The Inter-American Dialogue magazine recently asked me (and others) this question:
Earlier this year, the Carlos Slim Foundation and online education company Coursera announced they have entered a partnership aimed at increasing access to online educational content in Spanish and focused on job skills and employability. Is this a good model for developing human capital? How is access to online programs and tools changing the discussion about education reforms in the region?
The short answers are available in the May 22, 2014 edition of the magazine (the copyrighted material was uploaded here with permission).
This is a good question to ask as since foundations are keen to invest on the translation of educational resources to languages that are less represented online (a recent example is Lemann Foundation’s work in portuguese, with Khan Academy).

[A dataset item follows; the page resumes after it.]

DFT (PBEsol) gives tetragonal SrAl2TiO6 [P4/mmm] (on the lattice of SrAl2ZrO6) an electron effective mass m* of 0.90 m0.
r2SCAN+D3(BJ) predicts that orthorhombic SiAsCl [Ima2] has an electron effective mass m* of 0.63 m0.
LAK predicts that pyrochlore Y2Ge2O7 [Fd-3m] has an electron effective mass m* of 0.35 m0.
DFT (PBE) gives orthorhombic MgScYO4 [Aem2] (at 6 GPa) an electron effective mass m* of 1.13 m0.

The target group has a name of its own — nem-nem, or ni-nis — which references those of school age which are neither in school nor working. How to provide job-related and “employability” skills to this target group has been the subject of a recent report by McKinsey which is used by many organizations to frame projects that aim to fill the gap. How can we educate this group of youth who, at least in theory, are not being supported by the schooling system? Are online portals, resources, and communities possible contributors to the learning ecosystem of these youngsters; and could they, ultimately help them land a job? While this line of questioning does not address the goals of such projects (what job, and what curriculum we are talking about, for example), it does help us frame these large investments in “human capital”, how they articulate with larger concerns in emerging learning environments, and the limitations of such structures in answering the “ills” of the formal educational system.